Infrastructure is under growing pressure from climate risk, rapid urban expansion, and aging assets. In 2025, the UN Office for Disaster Risk Reduction reported that the true global cost of disasters now exceeds $2.3 trillion annually when cascading and ecosystem impacts are included, underscoring how urgently governments need more resilient, data-driven infrastructure systems. Space-based monitoring is becoming a critical part of that response. Synthetic aperture radar satellites can observe the Earth day and night and through cloud cover, making them especially valuable for tracking floods, landslides, subsidence, and other changes that threaten roads, bridges, utilities, and urban areas. Across Europe, the Copernicus European Ground Motion Service now uses Sentinel-1 radar data to provide continent-scale ground motion measurements, while the Sentinel-1 mission continues to support all-weather monitoring of land and emergency conditions.

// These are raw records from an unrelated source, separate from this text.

Machine-learning estimates for possibly hypothetical materials

The (010) surface of La2Mo4O15 (space group P21/c) (from the bulk band edges) was studied in ML-DFT-HSE06, where its ionization potential equals 9.04 eV.
Within ML-DFT-HSE06, the (010) surface of BaSn2Te5 (space group Pccn) (from the bulk band edges) is found to have an ionization potential of 4.68 eV.
Within ML-DFT-HSE06, the (102̄) surface of zirconium oxide ZrO₃ (space group No. 14) (from the bulk band edges) is found to have an ionization potential of 7.74 eV.
Within ML-DFT-HSE06, A-type neodymia (011̄1) (from the bulk band edges) (remark: 4f levels left out) is found to have an ionization potential of 6.15 eV.
Within ML-DFT-HSE06, the (111) surface of KAl2SbO6 (space group I4/mmm) (from the bulk band edges) is found to have an ionization potential of 7.28 eV.
The (101) surface of scandium indium nitride ScIn₄N₅ (space group No. 58) (from the bulk band edges) was studied in ML-DFT-r2SCAN, where its ionization potential equals 4.99 eV.
The (11-20) surface of BiGaO3 (space group P63cm) (from the bulk band edges) was studied in ML-DFT-HSE06, where its ionization potential equals 6.34 eV.
Within ML-DFT-HSE06, Co₅Te₄O₁₁Cl₄ (110) (space group No. 12) (from the bulk band edges) is found to have an ionization potential of 7.17 eV.
Within ML-DFT-r2SCAN, the (01-12) surface of Na2PdN2 (space group P-3m1) (from the bulk band edges) is found to have an ionization potential of 3.16 eV.
C₂₀H₁₈N₄O₄ (111) (space group No. 2) (from the bulk band edges) was studied in ML-DFT-HSE06, where its ionization potential equals 6.03 eV.
Within ML-r²SCAN+rVV10, the (011̄2) surface of silver cerium selenide AgCeSe₂ (space group No. 166) (from the bulk band edges) is found to have an ionization potential of 4.68 eV.
The (001) surface of cesium gallium sulfide Cs₃GaS₃ (space group No. 12) (from the bulk band edges) was studied in ML-DFT-HSE06, where its ionization potential equals 4.34 eV.
Within ML-DFT-HSE06, the (111̄) surface of strontium gallium tantalum oxide SrGaTaO₅ (space group No. 15) (from the bulk band edges) is found to have an ionization potential of 7.15 eV.
The (101) surface of manganese tin selenide MnSn₄Se₅ (space group No. 79) (from the bulk band edges) was studied in ML-r²SCAN+rVV10, where its ionization potential equals 4.44 eV.
Ba₉Li₁₀Y₃B₉Os₂O₃₇ (0001) (space group No. 148) (from the bulk band edges) was studied in ML-DFT-r2SCAN, where its ionization potential equals 3.58 eV.
Within ML-r²SCAN+rVV10, La₂Te₂S (110) (space group No. 72) (from the bulk band edges) is found to have an ionization potential of 5.13 eV.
{"formula": "Ba3SrTa2O9", "sg": "P-3m1", "xc": "ML-r²SCAN", "hole mass [m_e]": 2.6}
{"formula": "monoclinic Sr32PoSb8Te7N8", "sg": "P2/m", "xc": "ML-r2SCAN+rVV10", "predicted band gap [eV]": 0.2}
{"formula": "tetragonal Sn2SbO6", "sg": "P4_2/mnm", "xc": "ML-r²SCAN", "bulk modulus [GPa]": 194}
{"formula": "(121) orthorhombic ZnCa2N2 surface", "sg": "Ibam", "xc": "ML-r²SCAN", "ionization potential [eV]": 2.8}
# ML estimates for real and hypothetical materials (not calculations)

chalcopyrite AgAlTe<sub>2</sub>(101)/trigonal MgBr<sub>2</sub>(0001) junction by ML-r2SCAN+rVV10 => interface dipole 0.11 eV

Output of a DFT surrogate for real and hypothetical materials:

* Li2ZnSi2O6 [C2221]: ML-r2SCAN maximum thickness-shear electromechanical coupling coefficient k² 1.5 %
* C₁₄H₂₈NiN₂O₁₂ [P1̄]: ML-r2SCAN+U+rVV10 ΘD 400 K
* Sr₅CaSe₆(010) surface [C2/m], from the bulk band edges: ML-HSE06 CBM depth below vacuum 2.04 eV
* Cs7AsTe2 [P21/m]: ML-r2SCAN+SOC r2SCAN band gap with spin-orbit coupling 0.90 eV
* CuYNaO3 [Cmcm]: ML-r2SCAN shifted to the HSE06 gap Abbe coefficient 14.6
* Ag₂SbF [R3m]: ML-r2SCAN SOC-corrected cohesive energy 2.88 eV atom⁻¹
* MgSe₂O₅ [Pbcn]: ML-r2SCAN ΘD 417 K
* MgZr₂N₃ [Pnma]: ML-r2SCAN Re(ε) at 633 nm -1.4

Estimates, from a fitted model

Columns: ML-estimated formation enthalpy per atom [eV/atom]; ML-estimated volume per atom [Å³]; ML-estimated thermal conductivity [W/(cm K)]; ML-estimated bulk modulus [GPa]
Rb6BiSe6 | -1.09 37.5 0.00489 15.4
Ge$_2$Ir | -0.29 16.71 0.180 166
Sb$_3$N$_5$ | 0.45 14.94 0.114 59
Sr$_4$Mg$_3$Sn$_6$CO$_{21}$ | -2.51 12.41 0.0250 137
CuZr3 | -0.14 20.1 0.127 101
Tl2Se3 | -0.23 28.1 0.0054 22.2
C18SCl22 | -0.10 20.1 0.0193 9.4
Co$_{0.6298}$Mn$_{0.0402}$S$_2$ | -0.43 16.28 0.064 76
InCo | -0.03 15.56 0.254 121
Na$_4$Ho$_3$As$_3$S$_4$O$_{22}$ | -2.21 13.26 0.0134 56
LiKH3ClO4 | -1.01 12.36 0.0097 22.5
H$_6$NiO$_7$Te | -1.12 8.51 0.0202 49.8
CoNMo | -0.27 10.47 0.118 298
Sc$_2$Al$_3$ | -0.55 18.66 0.331 88
R3m AgSnN | 0.26 18.38 0.0340 63
SnCd3 | -0.01 22.9 0.62 51
BaF$_3$ | -3.24 15.53 0.0174 55
CuH$_4$Cl$_2$O$_8$ | -0.46 11.04 0.0152 22.9
SiP$_3$ | -0.18 16.79 0.218 65
Ta$_2$Pt | -0.44 17.01 0.103 269
Hf$_{0.2}$Zr$_{0.8}$N$_{0.56}$ | -1.52 15.33 0.214 175
ZrAu | -0.59 19.63 0.369 141
MgZr | -0.04 22.7 0.260 63
Co$_{0.3}$Cu$_{0.7}$S$_{0.89}$ | -0.36 16.60 0.0461 80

At the same time, space is no longer just a way to observe infrastructure on Earth — it is becoming infrastructure itself. Large satellite networks are expanding global communications capacity in orbit: SpaceX says Starlink now supports more than six million users through a broader constellation of more than 8,000 satellites, while Amazon’s low-Earth-orbit network, now called Amazon Leo, has begun deploying its initial constellation and ultimately plans 3,236 satellites. In Europe, the EU signed the concession contract for IRIS² in December 2024, advancing a 290-satellite multi-orbit system intended to provide secure connectivity, with government services expected by 2030. As terrestrial systems become more dependent on orbital connectivity, observation, and timing, infrastructure resilience on Earth will increasingly depend on what happens in space.